After reading the entries below, copy word for word the lines from the first through the line containing "When the Sc3Os–a-ZrO2", and stop there.

Records supplied →
++++++
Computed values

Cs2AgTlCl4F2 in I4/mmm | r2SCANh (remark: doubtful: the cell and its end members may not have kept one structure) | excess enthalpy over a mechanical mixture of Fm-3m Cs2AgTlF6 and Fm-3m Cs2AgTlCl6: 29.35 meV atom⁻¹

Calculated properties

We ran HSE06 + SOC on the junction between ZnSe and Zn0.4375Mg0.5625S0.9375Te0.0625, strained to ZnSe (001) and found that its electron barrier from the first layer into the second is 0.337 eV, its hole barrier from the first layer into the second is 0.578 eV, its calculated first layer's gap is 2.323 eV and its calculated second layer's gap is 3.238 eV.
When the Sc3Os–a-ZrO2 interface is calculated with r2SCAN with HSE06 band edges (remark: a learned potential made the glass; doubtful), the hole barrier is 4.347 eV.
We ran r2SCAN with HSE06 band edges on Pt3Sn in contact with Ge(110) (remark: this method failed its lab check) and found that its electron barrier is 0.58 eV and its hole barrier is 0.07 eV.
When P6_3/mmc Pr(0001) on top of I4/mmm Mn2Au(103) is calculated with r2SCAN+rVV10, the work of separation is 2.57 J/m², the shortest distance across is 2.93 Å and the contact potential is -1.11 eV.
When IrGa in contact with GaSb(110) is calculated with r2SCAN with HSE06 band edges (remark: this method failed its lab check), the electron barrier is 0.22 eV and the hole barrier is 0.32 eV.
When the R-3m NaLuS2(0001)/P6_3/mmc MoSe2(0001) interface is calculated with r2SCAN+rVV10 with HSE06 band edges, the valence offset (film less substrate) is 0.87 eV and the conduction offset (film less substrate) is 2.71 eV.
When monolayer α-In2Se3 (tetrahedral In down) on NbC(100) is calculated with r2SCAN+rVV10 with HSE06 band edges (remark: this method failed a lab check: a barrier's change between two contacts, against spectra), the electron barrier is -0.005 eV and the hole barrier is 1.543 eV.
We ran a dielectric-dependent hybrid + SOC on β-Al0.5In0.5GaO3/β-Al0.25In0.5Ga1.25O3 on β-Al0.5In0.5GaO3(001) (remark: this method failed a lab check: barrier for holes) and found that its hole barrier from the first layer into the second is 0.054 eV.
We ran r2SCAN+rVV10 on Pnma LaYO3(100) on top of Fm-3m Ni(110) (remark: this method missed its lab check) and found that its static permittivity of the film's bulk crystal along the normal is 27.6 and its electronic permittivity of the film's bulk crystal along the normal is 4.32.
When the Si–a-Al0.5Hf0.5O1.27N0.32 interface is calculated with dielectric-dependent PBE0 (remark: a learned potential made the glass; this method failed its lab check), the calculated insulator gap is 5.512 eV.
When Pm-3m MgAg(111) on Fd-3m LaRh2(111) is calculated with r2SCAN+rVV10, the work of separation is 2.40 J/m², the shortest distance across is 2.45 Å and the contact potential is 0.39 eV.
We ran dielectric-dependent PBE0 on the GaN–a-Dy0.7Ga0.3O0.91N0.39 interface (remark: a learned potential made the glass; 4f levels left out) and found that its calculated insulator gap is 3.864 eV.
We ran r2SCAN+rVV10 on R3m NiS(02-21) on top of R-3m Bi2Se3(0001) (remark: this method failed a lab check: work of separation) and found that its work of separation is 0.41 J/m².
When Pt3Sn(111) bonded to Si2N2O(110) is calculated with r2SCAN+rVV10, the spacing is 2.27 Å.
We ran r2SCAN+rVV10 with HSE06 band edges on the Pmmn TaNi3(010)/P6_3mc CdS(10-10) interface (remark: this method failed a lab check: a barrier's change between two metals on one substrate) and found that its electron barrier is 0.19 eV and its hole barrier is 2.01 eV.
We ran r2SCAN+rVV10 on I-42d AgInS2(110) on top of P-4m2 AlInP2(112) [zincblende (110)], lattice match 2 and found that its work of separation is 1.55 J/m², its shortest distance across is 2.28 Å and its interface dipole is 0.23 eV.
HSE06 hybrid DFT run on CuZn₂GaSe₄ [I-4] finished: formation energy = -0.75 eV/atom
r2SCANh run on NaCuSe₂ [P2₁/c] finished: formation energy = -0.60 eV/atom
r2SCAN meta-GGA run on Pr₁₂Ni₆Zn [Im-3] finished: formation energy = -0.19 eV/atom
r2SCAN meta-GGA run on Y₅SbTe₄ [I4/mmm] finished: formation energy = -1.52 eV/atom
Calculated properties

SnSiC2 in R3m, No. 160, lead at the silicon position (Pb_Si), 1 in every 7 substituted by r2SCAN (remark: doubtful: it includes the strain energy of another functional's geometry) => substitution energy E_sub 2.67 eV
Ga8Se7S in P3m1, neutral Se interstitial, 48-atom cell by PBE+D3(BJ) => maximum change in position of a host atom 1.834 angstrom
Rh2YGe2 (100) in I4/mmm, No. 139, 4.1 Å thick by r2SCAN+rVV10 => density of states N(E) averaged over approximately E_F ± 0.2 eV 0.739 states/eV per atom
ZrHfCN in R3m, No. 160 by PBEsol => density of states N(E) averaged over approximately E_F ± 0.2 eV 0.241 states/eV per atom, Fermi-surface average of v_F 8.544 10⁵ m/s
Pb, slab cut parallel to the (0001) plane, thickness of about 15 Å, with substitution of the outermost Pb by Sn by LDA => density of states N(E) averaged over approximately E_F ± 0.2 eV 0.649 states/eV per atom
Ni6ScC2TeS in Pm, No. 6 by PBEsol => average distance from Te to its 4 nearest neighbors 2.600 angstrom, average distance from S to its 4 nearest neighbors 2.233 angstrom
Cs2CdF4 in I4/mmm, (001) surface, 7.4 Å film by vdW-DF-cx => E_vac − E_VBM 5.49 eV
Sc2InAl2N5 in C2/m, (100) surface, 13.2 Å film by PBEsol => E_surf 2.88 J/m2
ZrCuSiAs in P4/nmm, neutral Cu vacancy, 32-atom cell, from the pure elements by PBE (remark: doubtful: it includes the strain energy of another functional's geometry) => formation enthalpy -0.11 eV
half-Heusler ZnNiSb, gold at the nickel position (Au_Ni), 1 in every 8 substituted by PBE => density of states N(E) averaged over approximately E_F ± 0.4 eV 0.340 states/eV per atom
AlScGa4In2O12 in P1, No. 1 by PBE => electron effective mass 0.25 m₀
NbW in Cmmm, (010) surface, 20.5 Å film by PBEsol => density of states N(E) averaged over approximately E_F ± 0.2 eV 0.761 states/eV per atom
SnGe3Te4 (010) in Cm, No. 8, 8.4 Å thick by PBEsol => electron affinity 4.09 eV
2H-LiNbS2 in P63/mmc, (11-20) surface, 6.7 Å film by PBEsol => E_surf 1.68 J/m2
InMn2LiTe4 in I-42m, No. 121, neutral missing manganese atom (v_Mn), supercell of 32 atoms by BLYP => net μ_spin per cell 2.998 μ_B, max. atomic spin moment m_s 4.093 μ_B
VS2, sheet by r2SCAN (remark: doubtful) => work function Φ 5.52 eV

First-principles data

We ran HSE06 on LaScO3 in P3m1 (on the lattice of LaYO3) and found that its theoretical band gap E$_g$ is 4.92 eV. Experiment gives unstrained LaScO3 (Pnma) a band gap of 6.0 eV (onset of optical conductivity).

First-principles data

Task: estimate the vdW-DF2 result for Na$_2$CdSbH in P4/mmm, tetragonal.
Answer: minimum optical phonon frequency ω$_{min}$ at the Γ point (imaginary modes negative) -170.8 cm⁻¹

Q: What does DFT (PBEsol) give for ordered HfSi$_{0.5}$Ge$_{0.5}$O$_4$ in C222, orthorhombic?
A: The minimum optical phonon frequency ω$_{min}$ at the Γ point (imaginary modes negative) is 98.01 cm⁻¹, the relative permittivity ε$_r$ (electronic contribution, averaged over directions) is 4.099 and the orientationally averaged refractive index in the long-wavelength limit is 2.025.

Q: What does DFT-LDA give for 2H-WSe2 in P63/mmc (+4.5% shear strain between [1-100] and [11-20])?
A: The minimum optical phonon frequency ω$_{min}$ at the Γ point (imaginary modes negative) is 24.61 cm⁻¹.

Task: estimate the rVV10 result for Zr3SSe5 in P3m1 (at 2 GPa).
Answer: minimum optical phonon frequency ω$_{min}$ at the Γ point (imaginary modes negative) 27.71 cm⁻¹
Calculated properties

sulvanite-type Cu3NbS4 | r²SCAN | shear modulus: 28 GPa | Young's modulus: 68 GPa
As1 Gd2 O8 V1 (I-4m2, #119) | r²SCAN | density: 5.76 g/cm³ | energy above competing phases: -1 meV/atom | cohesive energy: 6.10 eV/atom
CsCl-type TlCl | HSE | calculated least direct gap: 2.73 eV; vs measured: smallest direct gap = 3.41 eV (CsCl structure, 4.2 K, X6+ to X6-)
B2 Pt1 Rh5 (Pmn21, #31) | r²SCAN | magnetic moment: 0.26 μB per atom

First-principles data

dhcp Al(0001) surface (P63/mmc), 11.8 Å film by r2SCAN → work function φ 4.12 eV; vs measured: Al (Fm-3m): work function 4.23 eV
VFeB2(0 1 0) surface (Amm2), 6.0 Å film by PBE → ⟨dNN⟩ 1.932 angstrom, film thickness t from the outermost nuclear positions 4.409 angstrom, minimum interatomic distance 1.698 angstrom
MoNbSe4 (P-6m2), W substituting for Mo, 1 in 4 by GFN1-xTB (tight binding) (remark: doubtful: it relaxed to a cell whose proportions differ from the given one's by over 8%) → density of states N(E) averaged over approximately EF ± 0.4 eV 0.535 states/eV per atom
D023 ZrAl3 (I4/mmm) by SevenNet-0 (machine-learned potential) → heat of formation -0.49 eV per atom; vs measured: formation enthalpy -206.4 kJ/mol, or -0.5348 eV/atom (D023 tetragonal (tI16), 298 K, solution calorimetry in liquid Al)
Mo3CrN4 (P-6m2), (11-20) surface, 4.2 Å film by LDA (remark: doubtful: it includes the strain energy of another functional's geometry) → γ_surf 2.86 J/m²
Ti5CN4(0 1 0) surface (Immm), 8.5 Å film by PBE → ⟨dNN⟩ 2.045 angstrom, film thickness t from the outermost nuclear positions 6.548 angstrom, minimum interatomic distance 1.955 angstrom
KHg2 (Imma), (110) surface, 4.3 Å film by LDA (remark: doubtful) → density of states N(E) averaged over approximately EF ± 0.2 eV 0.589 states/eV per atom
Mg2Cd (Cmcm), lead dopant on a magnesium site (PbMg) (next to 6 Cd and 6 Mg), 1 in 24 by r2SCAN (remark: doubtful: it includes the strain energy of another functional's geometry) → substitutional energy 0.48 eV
++++++
Output for this exercise →
Computed values

Cs2AgTlCl4F2 in I4/mmm | r2SCANh (remark: doubtful: the cell and its end members may not have kept one structure) | excess enthalpy over a mechanical mixture of Fm-3m Cs2AgTlF6 and Fm-3m Cs2AgTlCl6: 29.35 meV atom⁻¹

Calculated properties

We ran HSE06 + SOC on the junction between ZnSe and Zn0.4375Mg0.5625S0.9375Te0.0625, strained to ZnSe (001) and found that its electron barrier from the first layer into the second is 0.337 eV, its hole barrier from the first layer into the second is 0.578 eV, its calculated first layer's gap is 2.323 eV and its calculated second layer's gap is 3.238 eV.
When the Sc3Os–a-ZrO2 interface is calculated with r2SCAN with HSE06 band edges (remark: a learned potential made the glass; doubtful), the hole barrier is 4.347 eV.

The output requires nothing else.